Neighbourhood Watch: Behind The ScenesBehind The Scenes offers a glimpse at some rarely known facts regarding the writing of Alan Ayckbourn's plays with material drawn from the Ayckbourn Archive at the University Of York and the playwright's personal archive.
Copyright: Simon Murgatroyd. Please do not reproduce without the permission of the copyright holder.
- Early concept notes for Neighbourhood Watch by Alan Ayckbourn offer a very different central couple. Martin and Hilda Krark (changed to Massie in the actual play) are still brother and sister, but Martin is described as fiercely right-wing who combined with his sister's strong religious beliefs make "a dangerous combination." In the actual play, Martin and Hilda begin the play as a slightly odd, but harmless couple who share the same faith and give no hint of strident political views. The concept notes also indicate they had a "dark childhood with a domineering father and a submissive mother." There is no reference or even hint of this in the play as written.

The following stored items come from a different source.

A15 Mo3Sn (space group Pm-3n)
functional: r²SCAN
highest lattice vibrational frequency: 257 cm^-1
average phonon frequency ⟨ω⟩: 181 cm^-1
equivalent Debye temperature for the first phonon frequency moment: 347 K
width of the largest phonon bandgap: 0 cm^-1
zero-point energy correction: 33.6 meV per atom
specific isochoric heat capacity c_v at T = 298 K: 0.229 J/(g K)

orthorhombic BCrNO (space group Pmc21, No. 26)
functional: r²SCAN
highest lattice vibrational frequency: 1190 cm^-1
highest zone-centre LO frequency: 1166 cm^-1
average phonon frequency ⟨ω⟩: 546 cm^-1
equivalent Debye temperature for the first phonon frequency moment: 1047 K
width of the largest phonon bandgap: 19 cm^-1
zero-point energy correction: 101.5 meV per atom

rhombohedral AlAsCdSe (space group R3m, No. 160)
functional: r2SCAN+rVV10
highest lattice vibrational frequency: 377 cm^-1
highest zone-centre LO frequency: 377 cm^-1
average phonon frequency ⟨ω⟩: 181 cm^-1
equivalent Debye temperature for the first phonon frequency moment: 347 K
width of the largest phonon bandgap: 89 cm^-1
zero-point energy correction: 33.7 meV per atom

rhombohedral C4CuK3N4 (space group R3c, No. 161)
functional: r²SCAN
highest lattice vibrational frequency: 2145 cm^-1
average phonon frequency ⟨ω⟩: 415 cm^-1
equivalent Debye temperature for the first phonon frequency moment: 796 K
width of the largest phonon bandgap: 1698 cm^-1
zero-point energy correction: 77.2 meV per atom
specific isochoric heat capacity c_v at T = 298 K: 0.845 J/(g K)

rhombohedral Fe3GeSn (space group R-3m, No. 166)
functional: r²SCAN
highest lattice vibrational frequency: 280 cm^-1
average phonon frequency ⟨ω⟩: 175 cm^-1
equivalent Debye temperature for the first phonon frequency moment: 335 K
width of the largest phonon bandgap: 0 cm^-1
zero-point energy correction: 32.5 meV per atom
specific isochoric heat capacity c_v at T = 298 K: 0.326 J/(g K)

orthorhombic Ca3O7Sn2 (space group Cmc21, No. 36)
functional: r²SCAN
highest lattice vibrational frequency: 715 cm^-1
average phonon frequency ⟨ω⟩: 330 cm^-1
equivalent Debye temperature for the first phonon frequency moment: 634 K
width of the largest phonon bandgap: 53 cm^-1
zero-point energy correction: 61.4 meV per atom
specific isochoric heat capacity c_v at T = 298 K: 0.506 J/(g K)

epsilon-HMg2O5P
functional: r²SCAN
highest lattice vibrational frequency: 3730 cm^-1
highest zone-centre LO frequency: 3730 cm^-1
average phonon frequency ⟨ω⟩: 612 cm^-1
equivalent Debye temperature for the first phonon frequency moment: 1174 K
width of the largest phonon bandgap: 2486 cm^-1
zero-point energy correction: 113.8 meV per atom

monoclinic CuIrO6Sr3 (space group C2/c, No. 15)
functional: r²SCAN
highest lattice vibrational frequency: 630 cm^-1
average phonon frequency ⟨ω⟩: 289 cm^-1
equivalent Debye temperature for the first phonon frequency moment: 554 K
width of the largest phonon bandgap: 0 cm^-1
zero-point energy correction: 53.7 meV per atom
specific isochoric heat capacity c_v at T = 298 K: 0.370 J/(g K)

monoclinic In2Se2Te (space group C2/m, No. 12)
functional: r2SCAN+rVV10
highest lattice vibrational frequency: 243 cm^-1
highest zone-centre LO frequency: 243 cm^-1

tetragonal B4Sc (space group P4/mbm, No. 127)
functional: r²SCAN
highest lattice vibrational frequency: 1371 cm^-1
average phonon frequency ⟨ω⟩: 582 cm^-1
equivalent Debye temperature for the first phonon frequency moment: 1116 K
width of the largest phonon bandgap: 155 cm^-1
zero-point energy correction: 108.2 meV per atom
specific isochoric heat capacity c_v at T = 298 K: 0.803 J/(g K)

tetragonal GaInMgTe4 (space group I-4, No. 82)
functional: r2SCAN+rVV10
highest lattice vibrational frequency: 267 cm^-1
highest zone-centre LO frequency: 267 cm^-1
average phonon frequency ⟨ω⟩: 129 cm^-1
equivalent Debye temperature for the first phonon frequency moment: 248 K
width of the largest phonon bandgap: 26 cm^-1
zero-point energy correction: 24.0 meV per atom

monoclinic As2S5 (space group C2/c, No. 15)
functional: r2SCAN+rVV10
highest lattice vibrational frequency: 542 cm^-1
average phonon frequency ⟨ω⟩: 208 cm^-1
equivalent Debye temperature for the first phonon frequency moment: 399 K
width of the largest phonon bandgap: 143 cm^-1
zero-point energy correction: 38.7 meV per atom
specific isochoric heat capacity c_v at T = 298 K: 0.505 J/(g K)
First-principles data

compound; case; functional; remark; result
cluster of 2 Ni atoms on Si(111) with each top Si atom bonded to one CH3; lowest form found, unreacted with the surface; r²SCAN+rVV10; "this method missed its lab check; an atom lies within the surface; may include a change of the surface itself; includes the cost of raising sunken adatoms to the surface"; "per-atom dissociation energy of the supported cluster into isolated adatoms -0.74 eV; energy to remove one atom from the cluster as an isolated adatom -1.49 eV"
2-atom W nucleus on a Cu(111) substrate; lowest form found, unreacted with the surface; RPBE; the same calculation in r2SCAN+rVV10 missed its lab check; "per-atom dissociation energy of the supported cluster into isolated adatoms 1.59 eV; energy to remove one atom from the cluster as an isolated adatom 3.18 eV; excess energy per atom relative to the bulk metal 3.44 eV; per-atom atomisation energy of the adsorbed cluster into gas-phase atoms, leaving the clean slab 4.21 eV"
Au_3 cluster on a 1T-HfS2 monolayer; lowest form found, unreacted with the surface; rev-vdW-DF2; "the same calculation in r2SCAN+rVV10 missed its lab check; rests on an intact structure that is metastable against reacting with the surface"; "per-atom dissociation energy of the supported cluster into isolated adatoms 0.90 eV; energy to remove one atom from the cluster as an isolated adatom 1.35 eV"
W5 cluster on W(110); lowest form found, unreacted with the surface; DFT (PBEsol); the same calculation in r2SCAN+rVV10 missed its lab check; "per-atom dissociation energy of the supported cluster into isolated adatoms 0.51 eV; energy to remove one atom from the cluster as an isolated adatom 0.53 eV; excess energy per atom relative to the bulk metal 1.01 eV; per-atom atomisation energy of the adsorbed cluster into gas-phase atoms, leaving the clean slab 8.13 eV; fragmentation energy into adsorbed clusters of 3 and 2 atoms 1.29 eV"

- Alan Ayckbourn began writing Neighbourhood Watch in October 2010. Having completed the first act though, the playwright decided he was unhappy with the result, deleted the entire act and rewrote it. He would finish writing the play during the first week of November 2010.
- Although comparisons were frequently made by the media between the subject of Neighbourhood Watch and the August 2011 UK riots which preceded the world premiere of the play, it was entirely coincidental. Alan Ayckbourn had actually written the play in October 2010 and no alterations were made to the play subsequent to that.
- The relationship between Martin and his sister, Hilda, in the early scenes of the play was inspired by the television and radio sitcom Marriage Lines. This show, which ran on BBC1 from 1961 - 1966 and on BBC Radio from 1965 - 1967, starred Richard Briers and Prunella Scales as a newly married couple; although Martin and Hilda obviously are not in the same kind of relationship, Alan wanted a similar light and silly relationship before the play turns darker and the relationship becomes more strained.
- The BBC documentary Imagine: Greetings From Scarborough, broadcast on 16 November 2011, featured a number of filmed extracts from Neighbourhood Watch. It also featured, much to the annoyance of the play's producer the Stephen Joseph Theatre, the final scene of the play which included a major spoiler; at the time of broadcast the play was still being performed in New York with a UK tour to follow.